Tools removed as another construction company goes into administration

Author
NZ Herald,
Publish Date
Thu, 28 Feb 2019, 5:48PM

Construction business Arrow International has gone into voluntary administration after a contractual dispute left it with insufficient cashflow to meet operating costs.

Administrators from accountancy BDO were appointed at 2.30pm today.

"This is not the outcome we wanted or expected, but in light of a recent adjudicator's decision, we had no choice but to take this course of action," the company's board said in a statement.

"We have managed the tough trading conditions which have stressed the entire sector, but this unexpected result has affected solvency to the point that we could not sustain trading as we have been."

Arrow International was founded by Ron Anderson and Bob Foster in Dunedin in 1984.

"In recent times, the construction industry has become challenging and there is a disproportionate level of risk carried by contractors," they said, adding that they wanted to work with administrators to stabilise the business.

"Importantly, most of our large projects have been completed or are near completion and wherever possible the project teams will be retained to successfully complete the works."

Last week Foster told the NZ Herald the business had an issue with one Auckland job but was resolving that and altering its business model.

"We're trying to wind down the amount of tender work we do and doing more negotiated work," Foster said on Friday.

Arrow, one of this country's larger builders with a national spread, works on retail, commercial, Government, tourism, education, retirement sports and recreation and residential work.

Foster acknowledged problems with an Auckland project Arrow had worked on but refused to name it or the client or say what had gone wrong.

"You naturally do get the odd bad job but I think that information is confidential to the company and you just deal with it. You sort it out with the clients. We've got one job with a few concerns in Auckland and we're hoping to get that sorted out with the clients in the next weeks," he said.

Arrow's work includes Queenstown's new iFLY flight simulator, a $28m 18-level apartment project on Auckland's Airedale St and a $40m 21-level apartment block on Beach Rd, Parnell.

Foster and co-founder Ron Anderson both appeared on the National Business Review Rich List, estimated to each have assets valued at about $130m and said work included a new 488-room student accommodation complex in Auckland and a 20-level Wellington apartment block.

Foster was reported to have interests in Wanaka's Aspiring Lifestyle Retirement Village and the Mt Eden Gardens village in Auckland.

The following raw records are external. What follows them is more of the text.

r²SCAN-D4//PBE0-D3(BJ) run on the gas-phase reaction BH2(iBu) → BH + isobutane (remark: not checked against measurements; the saddle lies below the separated products) finished: one-step activation enthalpy at 298 K = 372.0 kJ/mol
r²SCAN-D4//PBE0-D3(BJ) run on gas-phase reaction Se(OMe)2 + H2O → Se(OH)(OMe) + MeOH (remark: not checked against measurements; the barrier from the reactants' complex may be much higher) finished: ΔH^‡ at 298 K for one step, referenced to isolated reactants = 92.9 kJ/mol
PW6B95-D3(BJ)//ωB97X-D3(BJ) run on the gas-phase oxygen transfer Ru(tmm)(CO)2 + N2O → RuO(tmm)(CO)2 + N2, tmm: trimethylenemethane (remark: the same calculation in ωB97M-V missed its lab check on activation energies) finished: enthalpy of activation at 298 K (singlet pathway, from separated reactants) = 128.5 kJ/mol
r²SCAN-D4//PBE0-D3(BJ) run on gas-phase reaction AlH2(NEtMe) → AlH3 + MeN=CHMe (remark: not checked against measurements; the saddle lies below the separated products) finished: one-step activation enthalpy at 298 K = 123.0 kJ/mol
ωB97M-V//PBE0-D3(BJ) run on gas-phase reaction AlH2(MeCp) → AlH + cyclo[C(CH3)CHCH2CHCH] (remark: this method missed its lab check on main-group barriers; a bond opens before this saddle, over an unknown barrier) finished: ΔH‡(298 K), single step = 215.4 kJ/mol
ωB97M-V//ωB97X-D3(BJ) run on gas-phase abstraction Pt(MeCp)(CH3)3 + OH → Pt(cyclo[C(CH2)CHCHCHCH])(CH3)3 + H2O (remark: this method missed its lab check on activation energies) finished: activation enthalpy at 298 K relative to the separated reactants on the doublet surface = -2.7 kJ/mol
PBE0-D3(BJ)//ωB97X-D3(BJ) run on gas-phase protolysis RuCp2 + HI → RuCpI + CpH (remark: the same calculation in ωB97M-V missed its lab check on activation energies; the saddle lies below the separated products) finished: enthalpy of activation at 298 K (singlet pathway, from separated reactants) = 108.9 kJ/mol
PBE0-D3(BJ) run on the gas-phase reaction InCp + NH3 → In(NH2) + CpH (remark: not checked against measurements; the saddle lies below the separated products; the barrier from the reactants' complex may be much higher) finished: ΔH^‡ at 298 K for one step, referenced to isolated reactants = 95.8 kJ/mol, activation entropy at 298 K and 1 bar for a single step, relative to separated reactants = -133 J/(mol K)
PBE0-D3(BJ)//ωB97X-D3(BJ) run on the gas-phase ligand exchange ReF6 + Si2H6 → ReHF5 + SiH3SiH2F (remark: not checked against measurements; strong spin-orbit coupling is left out) finished: activation enthalpy at 298 K relative to the separated reactants on the doublet surface = 72.6 kJ/mol
CCSD(T)//PBE0-D3(BJ) run on gas-phase reaction Sb(OiPr)3 + H2O → Sb(OH)(OiPr)2 + iPrOH (remark: not checked against measurements; the barrier from the reactants' complex may be much higher) finished: ΔH^‡ at 298 K for one step, referenced to isolated reactants = 37.4 kJ/mol
CCSD(T)//ωB97X-D3(BJ) run on the gas-phase ligand exchange Ti(CH3)Cl3 + Si2H6 → TiH(CH3)Cl2 + SiH3SiH2Cl (remark: not checked against measurements; its basis overbinds saddles with such heavy atoms, so the barrier is probably too low) finished: enthalpy of activation at 298 K (singlet pathway, from separated reactants) = 114.8 kJ/mol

Sub-contractors were seen removing tools from a Wellington building site today.

Arrow had about 450 staff and annual revenues of more than $350m.

Nick Hamlin, Arrow's southern general manager, said today the business had been "downsizing" for the last year in his region.

He had worked for Arrow for 19 years but said he left in the last week by mutual agreement. The Queenstown-based boss said the firm had bid and won jobs which some other firms refused to take on.

"The southern area was running well and there were about 15 staff," he said, telling how Arrow subcontracted work out to other firms. Construction of facilities for tourism, events, leisure and adventure were the firm's speciality in Queenstown, he said.

The iFly indoor skydiving building was one example in the sports and recreation field, he said. An 8m deep basement and wind turbines sit on top of the building. The turbines blow air around the building, into the basement and then project it up through the centre to create a flight chamber so clients can float on a column of air rising 5m.

Hamlin said he was drawn to work at Arrow "due to the culture at the time" he joined. But the business had changed.

"They scaled down some of the operations in the lower South Island," he said.